Brief:
Answer these questions about the Day 6 happiness challenge post below:
1. When does the writer plan to meditate?
2. What did the writer clean off the roof?
3. Who noticed the writer's mood and asked about it?

30 Day Happiness Challenge: Day 6

Meditation

Theo got up with me this morning, and I have barely been sitting alone for more than five minutes, much less meditating. So, I’m planning to do it tonight before bed. I know what I said about meditating while lying down, but there it is. What kind of positive influence will a just before sleep meditation provide? I dunno. It will be positive because I will have done it. That’s all I can say for now.

Exercise

You and Rory can be disappointed with me on this one. No walking today. However, I chose to do several other physical activities that certainly felt like exercise. I cleaned leaves, pine needles, and various other tree debris off the roof. I cleaned out the gutters. And I did some raking.

Gratitude

  1. I am grateful for our doula, who we met with again today. She has a great, peaceful presence about her. In addition to being glad that she will be assisting with the twin birth, I’m also grateful to be around someone who so clearly loves what she does.
  2. I am grateful for a house to work on, even if it always seems to be plotting against me.
  3. I am grateful for plastic easter eggs, which are still keeping Theo entertained.

Kindness

I almost missed this one, but before I started writing this post, I decided to send off an email I’ve been wanting to send. I was thanking a writer I really admire for his work and his inspiration. It was a small gesture, one he probably sees hundreds of times a week, but it felt like kindness. I’m glad this challenge finally prompted me to get around to it. (And now I realize I totally could have used that as one of my gratitudes.)

Something good

I’ve actually been having a bit of a bummerfest in my mind for the last few days. It’s a combination of stuff I don’t really want to go into right now, but Melanie noticed and asked me about it. I sort of talked about it. That didn’t really make me feel any better, but it did make me feel better knowing that there is someone around to notice my mood and express genuine interest in how I’m feeling. I probably take that for granted too often.

Getting close to a week into the challenge now. But I’m not really supposed to be judging its effects until the end. Instead, I’ll just say that I don’t understand how time continues to go by so quickly.

Records provided:
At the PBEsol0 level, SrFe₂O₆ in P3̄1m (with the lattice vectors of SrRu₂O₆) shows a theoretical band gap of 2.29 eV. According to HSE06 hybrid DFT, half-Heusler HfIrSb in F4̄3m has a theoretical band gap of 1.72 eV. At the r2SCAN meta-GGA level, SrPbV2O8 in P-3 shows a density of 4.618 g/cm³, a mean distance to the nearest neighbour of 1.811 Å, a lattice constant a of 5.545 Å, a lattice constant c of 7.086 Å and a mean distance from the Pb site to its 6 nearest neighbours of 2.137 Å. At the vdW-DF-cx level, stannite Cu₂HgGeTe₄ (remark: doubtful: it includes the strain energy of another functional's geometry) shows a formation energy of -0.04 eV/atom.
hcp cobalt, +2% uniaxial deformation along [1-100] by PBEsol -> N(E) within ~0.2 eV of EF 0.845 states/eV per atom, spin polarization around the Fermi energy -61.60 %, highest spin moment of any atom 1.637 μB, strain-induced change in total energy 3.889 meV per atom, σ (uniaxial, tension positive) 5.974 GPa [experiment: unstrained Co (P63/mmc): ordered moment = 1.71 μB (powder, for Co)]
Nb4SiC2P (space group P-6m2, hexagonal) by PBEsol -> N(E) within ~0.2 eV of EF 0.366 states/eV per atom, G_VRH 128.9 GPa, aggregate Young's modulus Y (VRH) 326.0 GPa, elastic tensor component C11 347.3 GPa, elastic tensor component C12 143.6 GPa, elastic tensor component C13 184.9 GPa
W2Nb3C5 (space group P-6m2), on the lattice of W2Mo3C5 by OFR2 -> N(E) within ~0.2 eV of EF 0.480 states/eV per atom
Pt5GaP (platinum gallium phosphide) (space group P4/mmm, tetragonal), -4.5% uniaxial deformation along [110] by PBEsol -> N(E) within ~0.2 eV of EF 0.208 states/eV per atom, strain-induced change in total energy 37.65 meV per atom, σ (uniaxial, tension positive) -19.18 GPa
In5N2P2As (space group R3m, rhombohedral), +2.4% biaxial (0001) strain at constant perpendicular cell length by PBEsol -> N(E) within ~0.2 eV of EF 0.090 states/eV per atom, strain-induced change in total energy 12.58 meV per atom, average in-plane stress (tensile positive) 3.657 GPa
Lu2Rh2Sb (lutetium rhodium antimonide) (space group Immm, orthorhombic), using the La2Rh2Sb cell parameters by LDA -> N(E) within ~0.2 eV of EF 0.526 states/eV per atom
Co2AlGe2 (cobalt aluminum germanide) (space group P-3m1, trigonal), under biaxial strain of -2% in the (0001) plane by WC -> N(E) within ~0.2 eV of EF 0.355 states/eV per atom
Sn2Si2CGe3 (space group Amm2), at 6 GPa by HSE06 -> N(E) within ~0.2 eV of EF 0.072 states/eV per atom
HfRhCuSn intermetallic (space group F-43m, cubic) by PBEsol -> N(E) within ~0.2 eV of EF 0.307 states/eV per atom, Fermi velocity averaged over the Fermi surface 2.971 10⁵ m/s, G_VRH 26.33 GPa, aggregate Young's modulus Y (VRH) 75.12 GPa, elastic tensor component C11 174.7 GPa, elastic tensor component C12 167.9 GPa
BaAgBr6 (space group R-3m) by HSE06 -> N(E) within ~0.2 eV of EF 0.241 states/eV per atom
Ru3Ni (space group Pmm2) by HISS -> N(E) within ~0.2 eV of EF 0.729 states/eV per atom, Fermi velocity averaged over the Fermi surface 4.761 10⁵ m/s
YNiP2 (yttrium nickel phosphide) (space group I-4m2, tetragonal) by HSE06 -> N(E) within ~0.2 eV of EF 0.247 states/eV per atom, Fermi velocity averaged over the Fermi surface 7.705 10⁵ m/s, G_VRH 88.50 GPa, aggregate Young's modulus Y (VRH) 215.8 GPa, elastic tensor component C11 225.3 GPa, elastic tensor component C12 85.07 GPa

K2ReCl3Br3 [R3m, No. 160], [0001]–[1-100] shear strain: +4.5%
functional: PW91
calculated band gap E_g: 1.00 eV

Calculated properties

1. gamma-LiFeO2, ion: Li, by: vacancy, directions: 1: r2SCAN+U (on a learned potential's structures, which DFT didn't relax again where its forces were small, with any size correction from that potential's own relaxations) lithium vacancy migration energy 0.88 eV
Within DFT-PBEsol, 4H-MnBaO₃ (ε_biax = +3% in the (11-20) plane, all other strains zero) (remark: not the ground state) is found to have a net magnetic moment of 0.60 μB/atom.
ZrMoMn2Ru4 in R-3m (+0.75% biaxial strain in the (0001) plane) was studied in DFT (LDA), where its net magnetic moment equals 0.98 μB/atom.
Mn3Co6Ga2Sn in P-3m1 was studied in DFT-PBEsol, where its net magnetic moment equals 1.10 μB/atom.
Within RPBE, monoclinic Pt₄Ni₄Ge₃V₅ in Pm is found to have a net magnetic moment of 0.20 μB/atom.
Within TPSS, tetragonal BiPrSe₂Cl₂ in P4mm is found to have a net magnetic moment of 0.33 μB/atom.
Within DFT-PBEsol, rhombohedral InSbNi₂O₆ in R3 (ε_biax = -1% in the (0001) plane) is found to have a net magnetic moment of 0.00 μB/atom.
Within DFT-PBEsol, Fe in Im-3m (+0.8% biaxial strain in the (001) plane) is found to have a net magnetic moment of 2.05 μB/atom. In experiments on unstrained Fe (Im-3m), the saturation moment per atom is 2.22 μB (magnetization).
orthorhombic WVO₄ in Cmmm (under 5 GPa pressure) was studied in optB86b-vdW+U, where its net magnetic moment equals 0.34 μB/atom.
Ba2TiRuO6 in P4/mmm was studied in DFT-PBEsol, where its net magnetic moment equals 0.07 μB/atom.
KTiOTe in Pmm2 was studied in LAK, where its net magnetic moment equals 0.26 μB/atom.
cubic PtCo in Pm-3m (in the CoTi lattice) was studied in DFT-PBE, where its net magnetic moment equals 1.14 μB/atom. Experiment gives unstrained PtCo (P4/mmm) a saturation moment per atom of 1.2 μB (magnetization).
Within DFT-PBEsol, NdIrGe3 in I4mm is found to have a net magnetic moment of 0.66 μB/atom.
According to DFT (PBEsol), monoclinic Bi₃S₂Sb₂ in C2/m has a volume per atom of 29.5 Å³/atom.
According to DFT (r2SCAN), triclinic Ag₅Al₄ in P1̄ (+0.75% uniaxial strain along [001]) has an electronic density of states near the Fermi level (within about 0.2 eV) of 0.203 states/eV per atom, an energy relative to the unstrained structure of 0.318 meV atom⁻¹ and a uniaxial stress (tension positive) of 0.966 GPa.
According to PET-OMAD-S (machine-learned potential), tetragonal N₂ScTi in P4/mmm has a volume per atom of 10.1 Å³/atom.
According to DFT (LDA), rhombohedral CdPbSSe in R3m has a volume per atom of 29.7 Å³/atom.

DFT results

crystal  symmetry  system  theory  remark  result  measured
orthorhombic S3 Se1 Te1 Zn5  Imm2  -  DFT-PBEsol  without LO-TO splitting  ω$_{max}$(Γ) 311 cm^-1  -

Problem solution:
1. Tonight before bed.
2. Leaves, pine needles, and various other tree debris.
3. Melanie.